The average file size of a Kindle e-book is 2.6 megabytes. So that’s roughly 961,538,461.54 books.

So, it feels like we’ve got a lot of room to play with. But how are we playing with it?

Even though our brain can store that much memory, we obviously can’t access or recall all of it.

Can you remember what you made on your 8th-grade algebra test? Or what you had for a snack on July 10th, 2009? What about even more impactful things like who all was in the wedding party at your best friend’s wedding?

As far as I can tell, you have a ton of memory. You can give yourself a break from thinking that you should select every podcast carefully because you can only remember so much. That’s true, but it’s the wrong mindset.

Instead, when you consume what you consume is more important that how much. Here’s what I mean.

I work from home. I spend a lot of my in the vicinity of my kids, and my wife Sadie. I have the space and freedom to do that. But, just because I’m around them most of the day doesn’t mean I’ve been necessarily present with them that day.

Instead, when we go on a walk together or when I get down on the floor and push cars around, that’s when I’m doing it well. That’s when the stage has been set for me to really experience their presence.

Back to when vs. how much we consume content: I probably listen to 80%+ of my podcasts on walks. I save them until I have the time to walk. I don’t listen to them around others. I curate my setting so that I’m more likely to experience them instead of just hearing them. It always work, but the effort is in the when.

This isn’t scientific or brilliant by any means. It’s just what makes sense based on how I consume most everything else.

For example, I listen to The Grateful Dead in almost any setting, and at any point: on the way to the grocery store, while making coffee in the morning, or while running. Doesn’t need to be highly curated.

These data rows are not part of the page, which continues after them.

We ran PBEsol on Ta₃Nb₄VN₈ (Cm) and found that its density of states within about 0.4 eV of the Fermi level is 0.124 states/eV per atom.
When Cd₃HgZnTe₅ (R3m) is calculated with Stillinger-Weber (force field) (remark: without LO-TO splitting), the highest zone-center phonon frequency is 261 cm-1.
When InAlAsSb (P3m1) is calculated with PBEsol, the volume is 28.5 Å³/atom.
When Ba2OI2 (Ibam) is calculated with SevenNet-l3i5+D3(BJ) (machine-learned potential), the bulk modulus is 25 GPa.
We ran PW91 on the (010) surface of GaAl2P3 (Imm2) (17.4 Å film) and found that its ionization energy is 5.59 eV.
We ran SevenNet-0 (machine-learned potential) on Nb₂OSi (C2) (remark: doubtful: it relaxed to a cell whose proportions differ from the given one's by over 8%) and found that its volume is 14.4 Å³/atom.
When the (110) surface plane of Ga₂PAs (Pmc2₁) (3.4 Å film) is calculated with HSE06@PBE, the theoretical smallest direct gap is 2.841 eV. In the lab, GaP0.5As0.5 (alloy, F-43m) shows a smallest direct gap of 2.04 eV (polycrystal, 1e+17 carriers per cm³, 300 K, electroreflectance).
We ran r²SCAN+D3(BJ)-ATM on P_S (next to 3 Zr) in ZrMoS₄ (P-6m2) (under -1.6% of biaxial strain in the (0001) plane, 1 in 16) and found that its substitution energy is 2.78 eV.
When a sheet of HfZrPtS6 is calculated with PW91 (remark: doubtful: the cell and its end members may not have kept one structure), the energy of mixing from HfPt2S6 and HfZr2S6 as such sheets is 36.57 meV/atom.
When Co_Li in LiNbO₃ (C2/m) (1 in 6) is calculated with PBEsol, the lattice constant a is 4.988 Å, the lattice constant b is 9.606 Å, the lattice constant c is 4.962 Å, the mean distance from the doped site to its 4 nearest neighbours is 2.124 Å and the change in volume per atom is -3.560 %.
We ran PBE on the (10-10) surface of Hf2CO (R-3m) (4.7 Å film) and found that its density of states within about 0.2 eV of the Fermi level is 0.431 states/eV per atom.
When Hf₂TiNiSi₄ (Pm) is calculated with LDA (remark: doubtful: it includes the strain energy of another functional's geometry), the formation energy is -0.60 eV/atom.
We ran PBE+D3(BJ) on NaSbSeTe (Pmn2₁) and found that its formation energy is -0.55 eV/atom.
When the (110) surface plane of WMoN (I4₁md) (6.0 Å film) is calculated with PBE, the surface energy is 2.82 J/m2.
When the (101) surface of LiMgN (P42/mmc) (11.5 Å film) is calculated with PBEsol+D3(BJ), the theoretical smallest direct gap is 1.282 eV. As measured, bulk LiMgN (alloy, Fm-3m) has a band gap of 3.2 eV (photoacoustic spectroscopy).
We ran LDA on Hf2ZrTiNb2N6 (C2) and found that its density of states within about 0.4 eV of the Fermi level is 0.358 states/eV per atom.
We ran r²SCAN on the (110) surface of YSc2N3 (I4/mmm) (9.3 Å film) and found that its surface energy is 1.10 J/m2.
When the (110) surface plane of ZrTiSi₄ (F222) (4.2 Å film) is calculated with PBEsol, the density of states within about 0.2 eV of the Fermi level is 0.437 states/eV per atom.
We ran PBE on a (0001)-oriented film of Pt₂Rh (about 14 Å thick ({111} on the underlying cubic axes), with Au for the outermost Pt) and found that its density of states within about 0.2 eV of the Fermi level is 1.592 states/eV per atom.
When Ni_Pd in FePd (R-3m) (25% Ni) is calculated with PBEsol, the lattice constant a is 2.626 Å, the lattice constant c is 12.82 Å, the mean distance from the doped site to its 12 nearest neighbours is 2.623 Å and the change in volume per atom is -4.290 %.
We ran PBE on a neutral Te vacancy (10-fold site) in BaTiTe2H2 (Pmm2) (under +0.75% of biaxial strain in the (100) plane (on the ordered crystal's own axes), 24-atom cell) and found that its mean outward shift of the defect site's first shell of neighbours is -0.148 Å and its largest shift of a host atom is 0.706 Å.
When N_O (next to 3 Rh) in RhIrO₄ (Pmn2₁) (12.5% N) is calculated with PBE, the density of states within about 0.4 eV of the Fermi level is 0.438 states/eV per atom.
We ran PBEsol on the (101) surface plane of W₂B (I4/mcm) (7.2 Å film) and found that its mean distance to the nearest neighbour is 2.285 Å, its distance between the film's outermost nuclei is 5.569 Å and its shortest distance between two atoms is 2.151 Å.
When a neutral W vacancy in NbWSe3Te (P3m1) (24-atom cell) is calculated with r²SCAN+D3(BJ)-ATM (remark: doubtful), the density of states within about 0.4 eV of the Fermi level is 0.785 states/eV per atom.
We ran PET-MAD-S 1.6+D3(BJ) (machine-learned potential) on MoSSe (P-3m1) and found that its volume is 19.2 Å³/atom.
We ran PBEsol on the (11-20) surface plane of CdGeP₂ (R3m) (8.0 Å film) and found that its electron affinity is 4.69 eV. As measured, CdGeP2 (chalcopyrite, I-42d) has an electron affinity of 3.98 eV.
When In₄GaSb₅ (Imm2) is calculated with LDA, the formation energy is -0.11 eV/atom.
When YScTa₂O₈ (P1) is calculated with MACE-MPA-0 (machine-learned potential), the shear modulus (Hill average) is 76.28 GPa, the Young's modulus (Hill average) is 199.6 GPa, the highest zone-centre vibration of the computed cell is 778.6 cm⁻¹, the energy of mixing from YTaO4 and ScTaO4 in the P21 structure is 7.038 meV/atom, the Poisson's ratio (Hill average) is 0.308 and the longitudinal speed of sound in a polycrystal is 6.136 km/s.
When Na₅SrCaP₃ (I-4m2) is calculated with PBEsol, the theoretical band gap is 0.62 eV.
We ran LDA on the (010) surface plane of BaSrCuO₃ (Imm2) (4.0 Å film) and found that its surface energy is 0.94 J/m2.
When the (11-20) surface of 9R-ZnS (R3m) (5.8 Å film) is calculated with r²SCAN, the theoretical band gap is 3.14 eV. In the lab, bulk ZnS (phase not stated) shows a band gap of 3.7 eV (0 K).
When V₂AsP (Amm2) is calculated with LAK (remark: doubtful: it includes the strain energy of another functional's geometry), the energy of mixing from VP and VAs in the P63/mmc structure is 7.765 meV/atom.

It’s just good bytes going in that I enjoy and can spare.

I don’t remember most of the 28,545 minutes of music I listened to on Spotify in 2022, in the sense that I can’t recall all of the song names or remember the lyrics to even a small percentage of them.

What I do remember is that I got really into The Shins in the Spring of 2022. I remember they made me feel happy.

I remember making a playlist called, “A Great Leap” when I left my job and needed the kind of music that people make about great leaps.

I got really into Casey Neistat videos in in the fall of 2022 and I remember watching a new one every morning while I drank my coffee and marveling at his creativity.

When to consume, and in what setting: that’s what I keep in mind with what I want to do with my 2.5 petabytes of memory.

That’s what I remember.

Stuff I’ve Been Into

Readies

This was a helpful read. Some highlights:

The modern day job description is written with the primary purpose of Search Engine Optimization (SEO)

Spoiler Alert: the ideal candidate doesn’t really exist.

Watching

Succession. Last season. Just so good. I really don’t have a lot to say about it other than I think it’s just really good.

Doing

This week I should be uncovering my garden, doing some final prep, and then planting. I am thrilled.

Welp, have a great week. Thanks for reading.